How do India's middle school textbooks portray China?
- Source: Peopel's Daily Online
- [17:40 September 02 2009]
- Comments
Chinararely appears in Indian textbooks, and China-related content mostly appears in history and politics textbooks. However, it is interesting that these two types of textbooks often contain different views on China.
Politics textbooks:
Chinese people eat all kinds of animals.
Chinese people like drinking tea and smoke opium, although the number of people with this bad habit is gradually dropping.
Chinese people wear a long gown and pants.
Chinese people's lifestyle is very simple, but their language is very complicated.
These sentences about China appear in the political science textbook "Political Theory and Practice" for India's third-year senior high school students.
Of course this does not imply that every Indian has this impression of China; no Indian has ever asked me, "Do you smoke opium?" when they learn that I am Chinese.
This is simply a "rigid" reproduction of the stereotypes about China prevalent in India.
First let us look at the China portrayed in the politics textbooks
"China is located north of the Himalayas and is the world's most populous country with one fifth of the world's population. Like India, China is one of the oldest countries in the world. Historically, China has always benefited from India; Indian civilization gave the Chinese knowledge about mind and spirit, and the two countries also strengthened economic ties through trade."
This is the first paragraph of a China-related section in "Political Theory and Practice." China-related content appears only on two pages in the last chapter, "India and the World," of the book, and is just a small part of "India and neighboring countries."

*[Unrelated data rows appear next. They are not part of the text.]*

{"compound": "ScInN₂", "space_group": "R3̄m, no. 166", "system": "+2% equibiaxial strain in (0001), other strain components zero", "method": "DFT (PBEsol)", "remark": "without LO-TO splitting", "highest Γ-point phonon frequency [cm-1]": 549}
{"compound": "B2 RuAl", "space_group": "Pm3̄m, no. 221", "system": "uniaxially strained by +1.6% along [001], zero transverse strain", "method": "DFT (PBE)", "remark": "without LO-TO splitting", "highest Γ-point phonon frequency [cm-1]": 301}
{"compound": "γ-CuBr", "space_group": "F-43m", "lab value": "highest zone-centre phonon 135 cm⁻¹ (77 K, inelastic neutron scattering)", "method": "r2SCAN meta-GGA", "remark": "without LO-TO splitting", "highest Γ-point phonon frequency [cm-1]": 133}
{"compound": "NbCu", "space_group": "P6̄m2, no. 187", "method": "MACE-MPA-0 (machine-learned potential)", "remark": "without LO-TO splitting", "highest Γ-point phonon frequency [cm-1]": 193}
{"compound": "tetragonal SiS₂", "lab value": "SiS2 (bulk chain structure of edge-sharing tetrahedra, Ibam): highest zone-centre phonon 630 cm⁻¹ (Raman)", "method": "SevenNet-l3i5 (machine-learned potential)", "remark": "without LO-TO splitting", "highest Γ-point phonon frequency [cm-1]": 504}
{"compound": "hexagonal-diamond Ge", "system": "+1.5% equibiaxial strain in (0001), other strain components zero", "lab value": "unstrained Ge (4-layer polytype, P63/mmc): highest zone-centre phonon 299 cm⁻¹ (powder, Raman)", "method": "SevenNet-l3i5 (machine-learned potential)", "remark": "without LO-TO splitting", "highest Γ-point phonon frequency [cm-1]": 215}
{"compound": "LaB₆", "space_group": "Pm3̄m, no. 221", "system": "under 6 GPa", "lab value": "LaB6 (Pm-3m) at ambient pressure: highest zone-centre phonon 1258 cm⁻¹ (single crystal, A1g mode, highest of the Raman-active modes, Raman scattering)", "method": "DFT (PBEsol)", "remark": "without LO-TO splitting", "highest Γ-point phonon frequency [cm-1]": 1350}
{"compound": "rutile GeO₂", "space_group": "P4₂/mnm, no. 136", "system": "+2% (100) biaxial strain", "lab value": "unstrained GeO2 (rutile-type, P42/mnm): highest zone-centre phonon 873 cm⁻¹ (300 K, micro-Raman spectroscopy)", "method": "DFT (PBE)", "remark": "without LO-TO splitting", "highest Γ-point phonon frequency [cm-1]": 763}
{"compound": "wurtzite SiC", "system": "uniaxially strained by -1.5% along [0001], zero transverse strain", "lab value": "unstrained SiC (3-layer polytype, F-43m): highest zone-centre phonon 795 cm⁻¹ (Raman)", "method": "WC", "remark": "without LO-TO splitting", "highest Γ-point phonon frequency [cm-1]": 849}
{"compound": "hcp Y", "method": "DFT (PBEsol)", "remark": "without LO-TO splitting", "highest Γ-point phonon frequency [cm-1]": 156}
{"compound": "cubic SrSnO3", "space_group": "Pm-3m", "method": "DFT (PBEsol)", "remark": "without LO-TO splitting", "highest Γ-point phonon frequency [cm-1]": 691}
{"compound": "Al₃P₂As", "space_group": "P3m1, no. 156", "system": "-0.5% uniaxial deformation along [0001]", "method": "DFT (PBEsol)", "remark": "without LO-TO splitting", "highest Γ-point phonon frequency [cm-1]": 436}
{"compound": "GeSSe", "space_group": "C2/m, no. 12", "method": "rev-vdW-DF2", "remark": "without LO-TO splitting", "highest Γ-point phonon frequency [cm-1]": 330}
{"compound": "Y2BiO2", "space_group": "I4/mmm", "system": "+1.5% biaxial strain in the (001) plane", "method": "DFT-LDA", "remark": "without LO-TO splitting", "highest Γ-point phonon frequency [cm-1]": 540}
{"compound": "LuAlP2", "space_group": "P3m1", "system": "on the lattice of ScAlP2", "method": "DFT (PBEsol)", "remark": "without LO-TO splitting", "highest Γ-point phonon frequency [cm-1]": 430}
{"compound": "RuNiAl₂", "space_group": "P4/mmm, no. 123", "system": "+0.8% (001) biaxial strain", "method": "DFT (PBEsol)", "remark": "without LO-TO splitting", "highest Γ-point phonon frequency [cm-1]": 397}
{"compound": "ScPb₂VO₆", "space_group": "P4/mmm, no. 123", "method": "PET-OMat-S (machine-learned potential)", "remark": "without LO-TO splitting", "highest Γ-point phonon frequency [cm-1]": 705}
{"compound": "Mg2Pb2SeTe3", "space_group": "Fmm2", "method": "PET-OMAD-S (machine-learned potential)", "remark": "without LO-TO splitting", "highest Γ-point phonon frequency [cm-1]": 258}
{"compound": "In₃PSb₂", "space_group": "I4̄m2, no. 119", "method": "MACE-MPA-0 (machine-learned potential)", "remark": "without LO-TO splitting", "highest Γ-point phonon frequency [cm-1]": 274}
{"compound": "Zr2NbSiO8", "space_group": "Cmmm", "method": "MACE-MPA-0 (machine-learned potential)", "remark": "without LO-TO splitting", "highest Γ-point phonon frequency [cm-1]": 735}
{"compound": "MgCdZn2S4", "space_group": "Pm", "method": "PET-OMAD-S (machine-learned potential)", "remark": "without LO-TO splitting", "highest Γ-point phonon frequency [cm-1]": 370}
{"compound": "La₄PdCoO₈", "space_group": "C2/m, no. 12", "method": "MACE-MPA-0 (machine-learned potential)", "remark": "without LO-TO splitting", "highest Γ-point phonon frequency [cm-1]": 700}
{"compound": "RuSi2", "space_group": "Fm-3m", "method": "DFT (PBEsol)", "remark": "without LO-TO splitting", "highest Γ-point phonon frequency [cm-1]": 268}
{"compound": "ZnSnN₂", "space_group": "R3m, no. 160", "method": "DFT (PBEsol)", "remark": "without LO-TO splitting", "highest Γ-point phonon frequency [cm-1]": 622}
{"compound": "Pb₂ZnH₆", "space_group": "I4/mmm, no. 139", "method": "DFT (PBEsol)", "remark": "without LO-TO splitting", "highest Γ-point phonon frequency [cm-1]": 1309}
{"compound": "Ba₂LaTaO₆", "space_group": "R3̄, no. 148", "system": "+4.5% (0001) biaxial strain", "method": "DFT (PBE)", "remark": "without LO-TO splitting", "highest Γ-point phonon frequency [cm-1]": 699}
{"compound": "VMoN₂", "space_group": "P6̄m2, no. 187", "method": "PET-OMAD-S (machine-learned potential)", "remark": "without LO-TO splitting", "highest Γ-point phonon frequency [cm-1]": 622}
{"compound": "BN", "space_group": "P6̄m2, no. 187", "lab value": "BN (hexagonal, AA' stacking, P63/mmc): highest zone-centre phonon 1366 cm⁻¹ (Raman spectroscopy)", "method": "GFN1-xTB (tight binding)", "remark": "without LO-TO splitting", "highest Γ-point phonon frequency [cm-1]": 1255}
{"compound": "Sb₃As", "space_group": "R3̄m, no. 166", "system": "-1.5% (0001) biaxial strain", "method": "DFT (PBE)", "remark": "without LO-TO splitting", "highest Γ-point phonon frequency [cm-1]": 180}
{"compound": "WMoS4", "system": "sheet, +0.75% biaxial strain in its plane", "method": "DFT (PBEsol)", "remark": "without LO-TO splitting", "highest Γ-point phonon frequency [cm-1]": 456}
{"compound": "MoCoAl₁₀", "space_group": "R3̄, no. 148", "method": "EAM (force field)", "remark": "doubtful: it relaxed to a cell whose proportions differ from the given one's by over 8%; without LO-TO splitting", "highest Γ-point phonon frequency [cm-1]": 298}
{"compound": "Al3Sn", "space_group": "Pm-3n", "system": "on the lattice of Zr3Sn", "method": "DFT (PBEsol)", "remark": "without LO-TO splitting", "highest Γ-point phonon frequency [cm-1]": 281}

Politics textbooks often gather state rulers' mainstream and even biased or stereotypical viewpoints. For example, it says in "Political Theory and Practice" that most Chinese are farmers who mainly engage in growing rice and tea; other occupations include fishing and pottery making; and industry is also gradually developing.
As they both have a long history, a huge population and are in the stage of economic take-off, China and India are similar neighbors. Whenever Westerners mention either China or India, they always like to compare them. Indians' feelings toward China are complex and delicate; the formation of the politics textbooks reflects the fact that they neither consider China as a rival or enemy, nor can they open their hearts to treat China as a friend.
The textbook first acknowledges that India and China have a 2,000-year history of friendly exchanges. "Since Before Christ (BC), India and China have maintained friendly relations. Frequent overland and sea trade between the two countries created favorable conditions for equal exchanges."
It mentions that Indian monks came to China to popularize Buddhism in 65 BC, and a number of eminent Chinese monks, including the infamous Faxian and Xuanzang, went on arduous pilgrimages for Buddhist scriptures.
It also mentions the harmonious relations between India and China of the early 1920's, when the famous Indian poet Rabindranath Tagore visited China.